- _REQUIREMENT_: Report back each line of the records that contains the string "separation".

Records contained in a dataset
※

First-principles data

Within RPA, on RPBE's structures, a Li2MgPd2(11-20) slab in R-3m, no. 166 is found to have a hydrogen adsorption energy in the random phase approximation of -0.54 eV, an E_ads^RPA(CO) of -0.90 eV and an adsorption energy difference (H minus CO) in the random phase approximation of 0.37 eV.
Within r2SCAN, La3SmNi4 in P3m1, no. 156 (remark: 4f moments left out) is found to have a magnetization M of 0.01 μB per atom.
Ta7Se4S9 in R3, no. 146 was studied in r2SCAN+rVV10, where its shear modulus of elasticity equals 52 GPa and its modulus of elasticity equals 127 GPa.
Ni2CuGe3 in P63/mcm, no. 193 was studied in HSE06, where its theoretical band gap equals 0.00 eV.
Within r2SCAN, Li2Ca2MgSn2Te6 in R3m, no. 160 is found to have a magnetization M of 0.00 μB per atom.
Within the RPA on formation and cohesion (on r2SCAN's orbitals), Ti2BiO in Cmmm, no. 65 (remark: from hcp Ti) is found to have a formation energy from exact exchange plus RPA correlation (EXX+RPA) of -1.35 eV per atom.
Within r2SCAN, ordered CaSn1.5Ge0.5P2 in R-3m, no. 166 is found to have an elongation of the equilibrium crystal shape of 1, an equilibrium morphology flatness of 1.57, an area fraction of the dominant facet family in the Wulff shape of 52 %, a Wulff-averaged surface energy of 0.31 J m⁻², an energy of formation of a 5 nm nanocrystal of -0.314 eV per atom and a degree of sphericity of the equilibrium crystal habit of 0.83.
The Zn_Ga defect in ordered Ga0.75Al0.25Sb in P-43m, no. 215 was studied in a hydrogen-like model (on r2SCAN+rVV10's band mass) (remark: a hydrogen-like estimate), where its deepest defect energy level (above the VBM or below the CBM, whichever is closer) equals 0.02 eV and its zinc acceptor ionization energy equals 0.02 eV.
Within r2SCAN, Ti3WO6(PO4)2 in P1, no. 1 is found to have a shear modulus of elasticity of 80 GPa and a modulus of elasticity of 199 GPa.
Within LDA, Ga3Sn4Sb3O20 in Cmm2 is found to have a formation enthalpy of -1.95 eV per atom.
Within r2SCAN, Bi2Re3O12 in P-3m1 is found to have a density of 6.63 g/cm³, an energy above the convex hull of competing phases of 137 meV per atom, an energy of cohesion of 5.12 eV per atom and a total DOS at the Fermi energy of 0.25 per eV per atom.
alpha-SnSe was studied in QSGW with the vertex, where its quasiparticle band gap from QSGW including vertex corrections equals 1.39 eV and its minimum direct band gap from QSGW with vertex corrections equals 1.63 eV. Measurements on it find a band gap of 0.9 eV (Pnma, indirect) and a smallest direct gap of 1.05 eV (orthorhombic layered Pmcn, 300 K, polarised white-light reflection/transmission).
NiIr2O6 in P321, no. 150 was studied in r2SCAN, where its bulk modulus K equals 242 GPa.
a Rb2CuAs(1 0 0) slab in Cmcm, no. 63 (slab: large) was studied in the study of adsorption in HSE06+D4 (starting from r2SCAN+rVV10's structures) (remark: at this coverage), where its energy of adsorption of hydrogen from D4-corrected HSE06 equals 0.34 eV.
Within HSE06, Ag11Mo(PO4)4 in I-4, no. 82 is found to have a theoretical band gap of 0.00 eV.
Ag3VS4 in I-42m, no. 121 was studied in r2SCAN+rVV10, where its formation enthalpy equals -0.46 eV per atom.
Within r2SCAN+rVV10, ordered Ga0.5Al0.5As in Pca21, no. 29 is found to have a volume of 22.6 Å^3/atom.
Within LDA, YScPd2 in Fm-3m, no. 225 is found to have a volume of 18.5 Å^3/atom.
Within HSE06, SrMo2O7 in R-3m, no. 166 is found to have a theoretical band gap of 5.39 eV.
Ag6Sn6WSb3Te16 in R-3m, no. 166 was studied in r2SCAN (remark: the magnetic order is undecided), where its magnetization M equals 0.07 μB per atom.
Bi3Sb5O12 in I-43m, no. 217 was studied in HSE06, where its theoretical minimum vertical gap between the valence and conduction bands equals 3.89 eV.
Co3Ge in Cmcm was studied in r2SCAN, where its magnetization M equals 1.05 μB per atom.
Within r2SCAN+rVV10, Sc3Hg2N2 in R-3m, no. 166 is found to have a formation enthalpy of -1.44 eV per atom.
Within r2SCAN, Y3PuGe3 in R3c, no. 161 is found to have a volume of 25.0 Å^3/atom.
Simulation summary

Q: What does r²SCAN+rVV10 with HSE06 band edges give for a film of hexagonal YCuO2(10-10) on tetragonal AgAlS2(103)?
A: The VBO (YCuO2 − AgAlS2) is -0.390 eV and the CBO (YCuO2 − AgAlS2) is 0.346 eV.

Q: What does r2SCAN give for Ni4Be2Zn (I4mm)?
A: The G is 98 GPa and the modulus of elasticity in tension is 251 GPa.

Q: What does r²SCAN+rVV10 with HSE06 band edges give for a fcc Au(110) contact on cubic BAs(110) (remark: this method failed a lab check: a barrier's change between two metals on one substrate)?
A: The n-type Schottky barrier is 1.37 eV and the p-type Schottky barrier is 0.380 eV.

Task: estimate the r²SCAN+rVV10 with HSE06 band edges result for a hexagonal NiSb(10-10) contact on scheelite CaWO4(001) (remark: this method failed a lab check: a barrier's change between two metals on one substrate).
Answer: n-type Schottky barrier 1.87 eV and p-type Schottky barrier 3.71 eV

Q: What does r²SCAN+rVV10 with HSE06 band edges give for a film of zinc-blende ZnTe(110) on orthorhombic GeSe(001)?
A: The VBO (ZnTe − GeSe) is -0.441 eV and the CBO (ZnTe − GeSe) is 0.261 eV.

Task: estimate the a dielectric-dependent hybrid+SOC result for the NaSb0.5Ta0.5O3–PbTiO3 heterointerface (substrate: GdScO3(001)).
Answer: VBO (NaSb0.5Ta0.5O3 − PbTiO3) -1.57 eV, computed bandgap of NaSb0.5Ta0.5O3 4.88 eV and computed bandgap of PbTiO3 2.42 eV

Task: estimate the r2SCAN result for KY3ThCoNi2C9 (Pmn21).
Answer: ΔHf -0.30 eV atom⁻¹

Task: estimate the r²SCAN+rVV10 with HSE06 band edges result for a trigonal TiTe2(0001) contact on rhombohedral YOF(0001) (remark: this method failed a lab check: a barrier's change between two metals on one substrate).
Answer: n-type Schottky barrier 4.35 eV and p-type Schottky barrier 2.31 eV

Task: estimate the r²SCAN+rVV10 result for orthorhombic BaZnF4(010) with a cubic AgBr(110) overlayer.
Answer: work of separation 0.472 J/m^2, closest atomic contact across the interface 2.46 Å and interface dipole potential 1.20 eV

Task: estimate the r²SCAN+rVV10 result for Fm-3m Ca(111) on R-3c Ti2O3(0001).
Answer: work of separation 2.28 J/m^2, closest atomic contact across the interface 2.20 Å and work function difference (Ca minus Ti2O3) -0.736 eV

Task: estimate the r²SCAN+rVV10 with HSE06 band edges result for an orthorhombic FeAl6(001) contact on orthorhombic ZnSiN2(100) (remark: this method failed a lab check: a barrier's change between two metals on one substrate).
Answer: n-type Schottky barrier 2.30 eV and p-type Schottky barrier 2.58 eV

Task: estimate the r²SCAN+rVV10 result for monoclinic ZrO2(110) with a rock-salt NaH(100) overlayer, lattice match 2.
Answer: work of separation 0.963 J/m^2, closest atomic contact across the interface 2.03 Å and interface dipole potential -1.05 eV

Task: estimate the r2SCAN result for the InAs(100)/PtSi interface.
Answer: interfacial energy per unit area (γ_int) 0.669 J/m^2

Q: What does r2SCAN give for Y2Ti2Cu2O (I4/mmm)?
A: The K0 is 110 GPa.

Q: What does HSE06+SOC give for the Ga0.875Al0.125N–Ga0.3125Al0.6875N heterointerface (substrate: GaN(10−10)) (remark: this method failed a lab check: barrier for holes)?
A: The VBO (Ga0.875Al0.125N − Ga0.3125Al0.6875N) is 0.289 eV.

Task: estimate the r²SCAN+rVV10 result for cubic BeS(110) with a tetragonal TiH2(101) overlayer.
Answer: closest atomic contact across the interface 1.52 Å and interface dipole potential -0.220 eV

Q: What does r²SCAN+rVV10 with HSE06 band edges give for a film of cubic InP(110) on cubic BaZrO3(110)?
A: The VBO (InP − BaZrO3) is 2.64 eV and the CBO (InP − BaZrO3) is -0.655 eV.

Task: estimate the r2SCAN result for the CdSe(0001)/Ta interface.
Answer: interfacial energy per unit area (γ_int) 0.121 J/m^2

Task: estimate the r2SCAN result for calcium metaplumbate (Pnma).
Answer: atomic volume 13.7 Å^3/atom

Q: What does r²SCAN+rVV10 with HSE06 band edges give for a cubic LaSb(100) contact on tetragonal SnO2(100), lattice match 3 (remark: this method failed a lab check: a barrier's change between two metals on one substrate)?
A: The n-type Schottky barrier is -0.221 eV and the p-type Schottky barrier is 3.07 eV.

Task: estimate the r²SCAN+rVV10 result for tetragonal Rb2HgO2(001) with a cubic NaBr(100) overlayer, lattice match 2.
Answer: work of separation 0.216 J/m^2, closest atomic contact across the interface 2.23 Å and interface dipole potential 1.23 eV

Task: estimate the r²SCAN+rVV10 with HSE06 band edges result for a film of tetragonal NiF2(110) on 4H SiC(10-10).
Answer: VBO (NiF2 − SiC) -1.17 eV and CBO (NiF2 − SiC) 1.68 eV

Q: What does r²SCAN+rVV10 give for tetragonal Nb3Si(100) with a fcc Ag(111) overlayer, lattice match 4?
A: The work of separation is 2.46 J/m^2, the closest atomic contact across the interface is 2.53 Å and the work function difference (Ag minus Nb3Si) is 0.873 eV.

Task: estimate the HSE06+SOC result for the Ga0.375Al0.625N–Ga0.875In0.125N heterointerface (substrate: Ga0.375Al0.625N(0001)) (remark: this method failed a lab check: barrier for holes).
Answer: VBO (Ga0.375Al0.625N − Ga0.875In0.125N) -0.714 eV

Q: What does r²SCAN+rVV10 with HSE06 band edges give for a film of cubic CdSe(110) on wurtzite-derived Mg2PN3(100)?
A: The VBO (CdSe − Mg2PN3) is 0.00509 eV and the CBO (CdSe − Mg2PN3) is -3.75 eV.

Q: What does r²SCAN+rVV10 give for cubic RuS2(100) with a cubic GaAs(100) overlayer?
A: The work of separation is 1.40 J/m^2, the closest atomic contact across the interface is 2.38 Å and the interface dipole potential is -0.273 eV.

Q: What does r²SCAN+rVV10 give for c-BN(110) with a 4H-CdBr2(0001) [4H polytype] overlayer?
A: The work of separation is 0.308 J/m^2, the closest atomic contact across the interface is 3.24 Å and the interface dipole potential is -0.166 eV.

Q: What does r²SCAN+rVV10 with HSE06 band edges give for Pm-3m SrTiO3(100) on Pm-3m LaAlO3(100), fit 2?
A: The VBO (SrTiO3 − LaAlO3) is 0.235 eV and the CBO (SrTiO3 − LaAlO3) is -1.30 eV.
As measured, the interface of SrTiO3 with LaAlO3 has a valence band offset of 0.35 eV (SrTiO3's edge is the higher, LaAlO3 film grown by molecular beam epitaxy on SrTiO3, core-level photoemission).

Q: What does r²SCAN+rVV10 give for cubic MgS(100) with a cubic LuMg(100) overlayer?
A: The closest atomic contact across the interface is 2.61 Å and the interface dipole potential is 0.145 eV.

Task: estimate the r²SCAN+rVV10 result for D03 LaMg3(111) with a cubic TiC(100) overlayer, lattice match 2.
Answer: work of separation 1.99 J/m^2, closest atomic contact across the interface 2.16 Å and work function difference (TiC minus LaMg3) 1.57 eV

Task: estimate the r²SCAN+rVV10 result for tellurium trioxide (P6322).
Answer: atomic volume 10.8 Å^3/atom
Experimentally, TeO3 (R-3c) has a volume of 11.27 Å³/atom (diffraction).

Q: What does r²SCAN+rVV10 with HSE06 band edges give for a film of hexagonal PbI2(0001) [4H polytype] on orthorhombic InS(010)?
A: The VBO (PbI2 − InS) is 0.185 eV and the CBO (PbI2 − InS) is 0.496 eV.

※

- _ANSWER TO THIS TASK_:
Answer: work of separation 0.472 J/m^2, closest atomic contact across the interface 2.46 Å and interface dipole potential 1.20 eV
Answer: work of separation 2.28 J/m^2, closest atomic contact across the interface 2.20 Å and work function difference (Ca minus Ti2O3) -0.736 eV
Answer: work of separation 0.963 J/m^2, closest atomic contact across the interface 2.03 Å and interface dipole potential -1.05 eV
Answer: work of separation 0.216 J/m^2, closest atomic contact across the interface 2.23 Å and interface dipole potential 1.23 eV
A: The work of separation is 2.46 J/m^2, the closest atomic contact across the interface is 2.53 Å and the work function difference (Ag minus Nb3Si) is 0.873 eV.
A: The work of separation is 1.40 J/m^2, the closest atomic contact across the interface is 2.38 Å and the interface dipole potential is -0.273 eV.
A: The work of separation is 0.308 J/m^2, the closest atomic contact across the interface is 3.24 Å and the interface dipole potential is -0.166 eV.
Answer: work of separation 1.99 J/m^2, closest atomic contact across the interface 2.16 Å and work function difference (TiC minus LaMg3) 1.57 eV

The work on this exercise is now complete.